In the entries below, find the line with "bare C54-TiSi2(001) &" and the line with "First-principles data"; give again those lines and every line between them, exactly.

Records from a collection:
******

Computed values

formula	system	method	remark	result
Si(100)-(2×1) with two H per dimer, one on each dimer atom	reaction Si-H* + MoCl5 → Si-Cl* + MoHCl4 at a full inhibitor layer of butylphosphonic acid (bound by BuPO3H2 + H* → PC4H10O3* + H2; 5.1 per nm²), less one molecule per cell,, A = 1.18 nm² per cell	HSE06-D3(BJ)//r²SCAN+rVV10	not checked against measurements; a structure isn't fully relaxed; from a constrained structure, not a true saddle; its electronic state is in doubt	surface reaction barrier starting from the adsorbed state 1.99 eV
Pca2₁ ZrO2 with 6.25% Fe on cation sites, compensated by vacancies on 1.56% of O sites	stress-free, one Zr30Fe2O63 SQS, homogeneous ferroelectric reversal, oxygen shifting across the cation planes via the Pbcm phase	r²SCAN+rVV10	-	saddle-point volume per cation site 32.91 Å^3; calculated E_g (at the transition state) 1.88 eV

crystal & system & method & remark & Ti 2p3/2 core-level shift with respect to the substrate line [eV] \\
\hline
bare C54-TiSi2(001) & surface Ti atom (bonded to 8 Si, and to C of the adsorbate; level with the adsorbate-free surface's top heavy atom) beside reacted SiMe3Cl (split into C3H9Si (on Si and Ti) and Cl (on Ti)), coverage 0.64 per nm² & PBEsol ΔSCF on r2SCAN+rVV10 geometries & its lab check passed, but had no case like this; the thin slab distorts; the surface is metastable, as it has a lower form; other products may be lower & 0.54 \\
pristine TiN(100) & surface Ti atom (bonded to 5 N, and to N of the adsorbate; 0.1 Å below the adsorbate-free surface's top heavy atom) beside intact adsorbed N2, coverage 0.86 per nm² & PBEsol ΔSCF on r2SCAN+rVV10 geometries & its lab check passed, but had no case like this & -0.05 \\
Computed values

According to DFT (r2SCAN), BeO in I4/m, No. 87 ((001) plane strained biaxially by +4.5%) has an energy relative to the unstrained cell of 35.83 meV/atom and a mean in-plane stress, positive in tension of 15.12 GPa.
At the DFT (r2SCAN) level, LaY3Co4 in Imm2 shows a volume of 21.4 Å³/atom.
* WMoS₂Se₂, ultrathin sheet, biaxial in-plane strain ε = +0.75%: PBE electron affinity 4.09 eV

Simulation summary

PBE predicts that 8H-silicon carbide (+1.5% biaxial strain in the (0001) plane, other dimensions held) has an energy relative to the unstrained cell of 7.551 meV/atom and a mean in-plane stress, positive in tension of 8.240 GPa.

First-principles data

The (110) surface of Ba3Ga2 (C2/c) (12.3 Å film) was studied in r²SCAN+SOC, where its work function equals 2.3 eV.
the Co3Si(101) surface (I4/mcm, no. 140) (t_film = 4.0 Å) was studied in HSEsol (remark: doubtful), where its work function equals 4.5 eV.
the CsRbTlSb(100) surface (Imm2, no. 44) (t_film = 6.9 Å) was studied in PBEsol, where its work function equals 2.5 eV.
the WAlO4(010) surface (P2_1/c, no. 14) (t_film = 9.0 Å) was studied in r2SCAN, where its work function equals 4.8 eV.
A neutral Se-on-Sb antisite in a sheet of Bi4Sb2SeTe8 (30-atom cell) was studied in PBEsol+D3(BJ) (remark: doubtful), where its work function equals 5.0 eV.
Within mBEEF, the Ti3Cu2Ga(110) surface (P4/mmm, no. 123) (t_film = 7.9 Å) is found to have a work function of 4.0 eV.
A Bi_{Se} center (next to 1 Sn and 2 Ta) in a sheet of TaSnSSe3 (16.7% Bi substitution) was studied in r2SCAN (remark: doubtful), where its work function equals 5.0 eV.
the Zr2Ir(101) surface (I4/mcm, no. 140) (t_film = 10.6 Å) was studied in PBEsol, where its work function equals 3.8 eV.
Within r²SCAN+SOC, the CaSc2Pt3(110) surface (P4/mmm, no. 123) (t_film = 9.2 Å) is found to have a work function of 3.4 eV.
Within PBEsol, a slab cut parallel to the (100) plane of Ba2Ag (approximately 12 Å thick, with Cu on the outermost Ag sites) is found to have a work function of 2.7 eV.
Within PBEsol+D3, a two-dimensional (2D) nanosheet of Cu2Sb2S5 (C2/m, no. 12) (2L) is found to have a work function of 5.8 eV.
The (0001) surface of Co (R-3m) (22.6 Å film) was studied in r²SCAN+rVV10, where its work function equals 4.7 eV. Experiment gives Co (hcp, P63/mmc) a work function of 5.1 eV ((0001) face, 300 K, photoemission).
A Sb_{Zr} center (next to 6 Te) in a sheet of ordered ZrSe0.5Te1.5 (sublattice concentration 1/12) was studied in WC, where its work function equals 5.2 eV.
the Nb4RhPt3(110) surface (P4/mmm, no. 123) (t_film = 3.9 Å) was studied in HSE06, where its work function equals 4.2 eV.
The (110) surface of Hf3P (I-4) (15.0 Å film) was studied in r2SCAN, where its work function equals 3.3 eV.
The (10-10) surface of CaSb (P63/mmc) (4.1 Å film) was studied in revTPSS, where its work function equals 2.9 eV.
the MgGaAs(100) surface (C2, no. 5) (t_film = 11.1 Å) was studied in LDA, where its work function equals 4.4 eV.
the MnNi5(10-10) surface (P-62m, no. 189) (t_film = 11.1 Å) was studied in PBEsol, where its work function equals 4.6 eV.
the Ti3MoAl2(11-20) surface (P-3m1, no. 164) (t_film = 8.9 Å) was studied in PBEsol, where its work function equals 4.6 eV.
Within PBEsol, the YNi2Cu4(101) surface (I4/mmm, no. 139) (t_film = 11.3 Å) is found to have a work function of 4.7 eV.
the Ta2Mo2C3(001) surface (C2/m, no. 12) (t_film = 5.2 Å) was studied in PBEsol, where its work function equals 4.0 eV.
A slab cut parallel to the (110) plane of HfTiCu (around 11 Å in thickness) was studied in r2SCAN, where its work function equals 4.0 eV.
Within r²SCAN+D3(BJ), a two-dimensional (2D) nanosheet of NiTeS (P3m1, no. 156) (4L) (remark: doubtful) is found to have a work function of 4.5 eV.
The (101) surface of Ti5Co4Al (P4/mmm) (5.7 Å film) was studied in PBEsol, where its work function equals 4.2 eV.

******

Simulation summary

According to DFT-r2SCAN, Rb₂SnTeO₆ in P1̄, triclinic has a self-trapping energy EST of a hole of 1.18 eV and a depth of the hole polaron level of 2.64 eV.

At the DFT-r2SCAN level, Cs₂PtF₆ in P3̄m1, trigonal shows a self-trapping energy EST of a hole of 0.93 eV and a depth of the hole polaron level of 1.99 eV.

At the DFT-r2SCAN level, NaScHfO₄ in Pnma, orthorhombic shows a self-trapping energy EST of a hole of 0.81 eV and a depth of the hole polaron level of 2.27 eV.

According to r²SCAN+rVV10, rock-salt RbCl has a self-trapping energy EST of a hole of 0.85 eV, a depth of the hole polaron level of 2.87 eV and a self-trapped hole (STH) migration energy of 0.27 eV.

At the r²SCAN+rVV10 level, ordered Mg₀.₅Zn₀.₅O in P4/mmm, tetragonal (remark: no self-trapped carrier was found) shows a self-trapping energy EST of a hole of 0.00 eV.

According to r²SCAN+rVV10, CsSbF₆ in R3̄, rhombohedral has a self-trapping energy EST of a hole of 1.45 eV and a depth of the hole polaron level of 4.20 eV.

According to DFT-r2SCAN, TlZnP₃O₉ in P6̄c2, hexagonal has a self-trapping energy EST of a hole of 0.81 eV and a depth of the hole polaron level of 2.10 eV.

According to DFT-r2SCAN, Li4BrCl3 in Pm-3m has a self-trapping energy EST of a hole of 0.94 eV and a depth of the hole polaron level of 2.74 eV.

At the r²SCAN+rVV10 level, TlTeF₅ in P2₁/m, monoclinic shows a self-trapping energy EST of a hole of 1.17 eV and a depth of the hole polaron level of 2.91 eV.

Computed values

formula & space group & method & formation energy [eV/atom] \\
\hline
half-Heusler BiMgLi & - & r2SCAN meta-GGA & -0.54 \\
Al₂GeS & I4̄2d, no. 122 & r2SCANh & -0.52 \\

******

> [Response]:
bare C54-TiSi2(001) & surface Ti atom (bonded to 8 Si, and to C of the adsorbate; level with the adsorbate-free surface's top heavy atom) beside reacted SiMe3Cl (split into C3H9Si (on Si and Ti) and Cl (on Ti)), coverage 0.64 per nm² & PBEsol ΔSCF on r2SCAN+rVV10 geometries & its lab check passed, but had no case like this; the thin slab distorts; the surface is metastable, as it has a lower form; other products may be lower & 0.54 \\
pristine TiN(100) & surface Ti atom (bonded to 5 N, and to N of the adsorbate; 0.1 Å below the adsorbate-free surface's top heavy atom) beside intact adsorbed N2, coverage 0.86 per nm² & PBEsol ΔSCF on r2SCAN+rVV10 geometries & its lab check passed, but had no case like this & -0.05 \\
Computed values

According to DFT (r2SCAN), BeO in I4/m, No. 87 ((001) plane strained biaxially by +4.5%) has an energy relative to the unstrained cell of 35.83 meV/atom and a mean in-plane stress, positive in tension of 15.12 GPa.
At the DFT (r2SCAN) level, LaY3Co4 in Imm2 shows a volume of 21.4 Å³/atom.
* WMoS₂Se₂, ultrathin sheet, biaxial in-plane strain ε = +0.75%: PBE electron affinity 4.09 eV

Simulation summary

PBE predicts that 8H-silicon carbide (+1.5% biaxial strain in the (0001) plane, other dimensions held) has an energy relative to the unstrained cell of 7.551 meV/atom and a mean in-plane stress, positive in tension of 8.240 GPa.

First-principles data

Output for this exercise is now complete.